HDOJ I Love You Too （第一周）

I Love You Too

Time Limit : 2000/1000ms (Java/Other)   Memory Limit : 32768/32768K (Java/Other)

Total Submission(s) : 11   Accepted Submission(s) : 5

Problem Description

This is a true story. A man showed his love to a girl,but the girl didn't replied clearly ,just gave him a Morse Code:
****-/*----/----*/****-/****-/*----/---**/*----/****-/*----/-****/***--/****-/*----/----*/**---/-****/**---/**---/***--/--***/****-/   He was so anxious that he asked for help in the Internet and after one day a girl named "Pianyi angel" found the secret of this code.
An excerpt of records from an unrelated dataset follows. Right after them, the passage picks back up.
compound  system  theory  remark  result
gaseous WO(OiPr)4  -  PBE0-D3(BJ)  -  dipole moment 2.52 D; HOMO energy -7.79 eV; calculated HOMO-LUMO gap 5.91 eV; zero-point energy 1041.2 kJ/mol; standard entropy at 298 K 706 J/(mol K); harmonic wavenumber of the strongest infrared band 1021 cm-1
gaseous [La(OSiMe3)3]2  -  PBE0-D3(BJ)  -  dipole moment 0.09 D; HOMO energy -7.36 eV; calculated HOMO-LUMO gap 6.58 eV; zero-point energy 1807.2 kJ/mol; standard entropy at 298 K 1344 J/(mol K); harmonic wavenumber of the strongest infrared band 936 cm-1
an isolated pair of neutral Rh and Bi atoms  lowest electronic state found, positive if the Bi end is positive  scalar-relativistic r2SCAN  -  dipole moment (0.9 Å apart) 2.76 D; dipole moment (1 Å apart) 0.98 D; dipole moment (1.1 Å apart) 1.11 D; dipole moment (1.2 Å apart) 1.98 D; dipole moment (1.3 Å apart) 1.09 D; dipole moment (1.4 Å apart) 0.80 D
boron–arsenic neutral-atom pair in isolation  lowest electronic state found, positive if the As end is positive  scalar-relativistic r2SCAN  -  dipole moment (1.4 Å apart) -0.66 D; dipole moment (1.5 Å apart) -0.69 D; dipole moment (1.6 Å apart) 0.23 D
gaseous MoH(OSiH2OSiH2OH)Cp2  -  ωB97X-D3(BJ)  -  dipole moment 6.97 D
gaseous Se(iBu)2  -  PBE0-D3(BJ)  -  dipole moment 1.63 D; HOMO energy -5.96 eV; calculated HOMO-LUMO gap 5.71 eV; zero-point energy 642.9 kJ/mol; standard entropy at 298 K 461 J/(mol K); harmonic wavenumber of the strongest infrared band 3118 cm-1
gaseous Hf(NH2)(NMe2)3  -  PBE0-D3(BJ)  -  dipole moment 0.41 D; HOMO energy -5.83 eV; calculated HOMO-LUMO gap 5.49 eV; zero-point energy 703.1 kJ/mol; standard entropy at 298 K 585 J/(mol K); harmonic wavenumber of the strongest infrared band 2964 cm-1
gaseous Zr(NMe2)3  -  PBE0-D3(BJ)  -  dipole moment 0.15 D; HOMO energy -3.89 eV; calculated HOMO-LUMO gap 3.01 eV; zero-point energy 639.4 kJ/mol; standard entropy at 298 K 526 J/(mol K); harmonic wavenumber of the strongest infrared band 2968 cm-1
gaseous Si(CH2CH3)(CH3)2(N(CH3)2)  -  ωB97X-D3(BJ)  -  dipole moment 0.36 D
gaseous WF5(NCO)  -  PBE0-D3(BJ)  -  dipole moment 1.56 D; HOMO energy -10.29 eV; calculated HOMO-LUMO gap 5.79 eV; zero-point energy 67.8 kJ/mol; standard entropy at 298 K 411 J/(mol K); harmonic wavenumber of the strongest infrared band 2365 cm-1
gaseous [ZnMe(SMe)]2  -  PBE0-D3(BJ)  -  dipole moment 1.22 D; HOMO energy -6.84 eV; calculated HOMO-LUMO gap 5.83 eV; zero-point energy 392.6 kJ/mol; standard entropy at 298 K 542 J/(mol K); harmonic wavenumber of the strongest infrared band 703 cm-1
gaseous La(C5H5)3  from the crystal with space group P21/c, 8 formula units per primitive cell, hypothetical packing copied from the Ho analogue  rev-vdW-DF2  -  dipole moment 0.04 D; mean La-C bond length 2.826 Å
gaseous MoCpBr  name: bromo(cyclopentadienyl)molybdenum  ωB97M-V without VV10//ωB97X-D3(BJ)  -  dipole moment 3.53 D
gaseous Sc(C5HMe4)2(BH4) (C5HMe4 has SMILES Cc1c(C)c(C)[cH-]c1C)  from the crystal with space group P21/c, 4 formula units per primitive cell  rev-vdW-DF2  -  dipole moment 3.64 D; mean Sc-C bond length 2.466 Å; mean Sc-B bond length 2.515 Å
gaseous IrCl  -  PBE0-D3(BJ)  spin-orbit coupling is treated only roughly  dipole moment 2.89 D; HOMO energy -6.76 eV; calculated HOMO-LUMO gap 3.25 eV; zero-point energy 2.4 kJ/mol; standard entropy at 298 K 256 J/(mol K); harmonic wavenumber of the strongest infrared band 406 cm-1
gaseous Ir(CO)3(NO)  -  PBE0-D3(BJ)  -  dipole moment 0.46 D; HOMO energy -7.31 eV; calculated HOMO-LUMO gap 5.16 eV; zero-point energy 85.8 kJ/mol; standard entropy at 298 K 408 J/(mol K); harmonic wavenumber of the strongest infrared band 2122 cm-1
an isolated pair of neutral Tc and Cs atoms  lowest electronic state found, positive if the Cs end is positive  scalar-relativistic r2SCAN  -  dipole moment (2.4 Å apart) 5.60 D; dipole moment (2.6 Å apart) 5.99 D
gaseous SiH2(nPr)  name: dihydrido(propyl)silicon  ωB97M-V without VV10//ωB97X-D3(BJ)  -  dipole moment 1.01 D
gaseous GeH(NH2)2  name: diamidohydridogermanium  ωB97M-V without VV10//ωB97X-D3(BJ)  -  dipole moment 1.66 D
an isolated pair of neutral H and Cs atoms  lowest electronic state found, positive if the Cs end is positive  scalar-relativistic r2SCAN  -  dipole moment (2 Å apart) 5.36 D
gaseous SeH(SiH3)  name: hydrido(silyl)selenium  ωB97M-V without VV10//ωB97X-D3(BJ)  -  dipole moment 0.81 D
an isolated pair of neutral H and I atoms  lowest electronic state found, positive if the I end is positive  scalar-relativistic r2SCAN  -  dipole moment (0.6 Å apart) -0.57 D; dipole moment (0.7 Å apart) -0.72 D; dipole moment (0.8 Å apart) -0.75 D; dipole moment (0.9 Å apart) -0.71 D; dipole moment (1 Å apart) -0.65 D; dipole moment (1.1 Å apart) -0.59 D
gaseous Hf(MeCp)Me  name: methyl(methylcyclopentadienyl)hafnium  ωB97M-V without VV10//ωB97X-D3(BJ)  spin-contaminated  dipole moment 2.09 D
gaseous Ti(CH2SiMe3)Cl3  -  PBE0-D3(BJ)  -  dipole moment 2.54 D; HOMO energy -8.22 eV; calculated HOMO-LUMO gap 5.32 eV; zero-point energy 370.0 kJ/mol; standard entropy at 298 K 526 J/(mol K); harmonic wavenumber of the strongest infrared band 864 cm-1
gaseous Ir(acac)  acac: acetylacetonate  ωB97X-D3(BJ)  -  dipole moment 2.35 D
gaseous YF  -  PBE0-D3(BJ)  -  dipole moment 1.88 D; HOMO energy -4.76 eV; calculated HOMO-LUMO gap 2.90 eV; zero-point energy 3.8 kJ/mol; standard entropy at 298 K 232 J/(mol K); harmonic wavenumber of the strongest infrared band 633 cm-1
gaseous Ta(NtBu)Br3  name: tribromo(tert-butylimido)tantalum  ωB97M-V without VV10//ωB97X-D3(BJ)  -  dipole moment 2.18 D
gaseous AuMe(PMe3)  name: methyl(trimethylphosphine)gold  ωB97M-V without VV10//ωB97X-D3(BJ)  -  dipole moment 6.11 D
gaseous AlHF2  -  PBE0-D3(BJ)  -  dipole moment 1.41 D; HOMO energy -10.16 eV; calculated HOMO-LUMO gap 9.16 eV; zero-point energy 30.7 kJ/mol; standard entropy at 298 K 265 J/(mol K)
chlorine–gallium neutral-atom pair in isolation  lowest electronic state found, positive if the Ga end is positive  scalar-relativistic r2SCAN  -  dipole moment (0.2 Å apart) 0.17 D; dipole moment (0.25 Å apart) -5.72 D; dipole moment (0.3 Å apart) -5.65 D; dipole moment (0.35 Å apart) -5.85 D; dipole moment (0.4 Å apart) -2.39 D; dipole moment (0.45 Å apart) -3.42 D
gaseous SiCl(CH3)3  -  PBE0-D3(BJ)  -  dipole moment 2.26 D; HOMO energy -8.34 eV; calculated HOMO-LUMO gap 8.03 eV; zero-point energy 295.1 kJ/mol; standard entropy at 298 K 362 J/(mol K)
selenium–strontium neutral-atom pair in isolation  lowest electronic state found, positive if the Sr end is positive  scalar-relativistic r2SCAN  -  dipole moment (1.3 Å apart) 0.99 D; dipole moment (1.4 Å apart) -0.14 D; dipole moment (1.5 Å apart) -0.18 D; dipole moment (1.6 Å apart) 0.95 D; dipole moment (1.8 Å apart) 3.97 D; dipole moment (2 Å apart) 6.57 D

She translate this code as this five steps:
1.First translate the morse code to a number string: 4194418141634192622374
2.Second she cut two number as one group 41 94 41 81 41 63 41 92 62 23 74,according to standard Mobile phone can get this alphabet: GZGTGOGXNCS

3.Third she change this alphabet according to the keyboard: QWERTYUIOPASDFGHJKLZXCVBNM = ABCDEFGHIJKLMNOPQRSTUVWXYZ
So ,we can get OTOEOIOUYVL
4.Fourth, divide this alphabet to two parts: OTOEOI and OUYVL, compose again.we will get OOTUOYEVOLI
5.Finally,reverse this alphabet the answer will appear : I LOVE YOU TOO

I guess you might worship Pianyi angel as me,so let's Orz her.
Now,the task is translate the number strings.

 

Input

A number string each line(length <= 1000). I ensure all input are legal.

 

Output

An upper alphabet string.

 

Sample Input

  

   4194418141634192622374
41944181416341926223
  

 

Sample Output

  

   ILOVEYOUTOO
VOYEUOOTIO

  

 

读懂了就好做了，一次A
ac代码：

#include<stdio.h>
#include<stdlib.h>
#include<iostream>
#include<algorithm>
#include<string.h>
using namespace std;
char s1[1050][6]={{"ABC"},{"DEF"},{"GHI"},{"JKL"},{"MNO"},{"PQRS"},{"TUV"},{"WXYZ"}};//step1
char s2[4][1050]={{"QWERTYUIOPASDFGHJKLZXCVBNM"},{"ABCDEFGHIJKLMNOPQRSTUVWXYZ"}};//step2
int main()
{
    char num[1050],s[1050];
    char last[1050];
    int i,j;
    while(scanf("%s",s)!=EOF)
    {
        int len=strlen(s);
        int c=0;//step1
        for(i=0;i<len;)
        {
            num[c++]=s1[s[i]-'0'-2][s[i+1]-'0'-1];
            i+=2;
        }
        for(j=0;j<c;j++)
        {
            for(i=0;i<26;i++)
            {
                if(s2[0][i]==num[j])
                {
                    num[j]=s2[1][i];
                    break;
                }
            }
        }
        int k;
        if(c%2==1)
        k=c/2+1;
        else
        k=c/2;
        int l=0;
        for(i=0,j=k;i<k;i++,j++)
        {
            last[l++]=num[i];
            if(j<c)
            last[l++]=num[j];
        }
        i=l-1;
        while(i>=0)
        {
            printf("%c",last[i]);
            i--;
        }
        printf("\n");
    }
    return 0;
}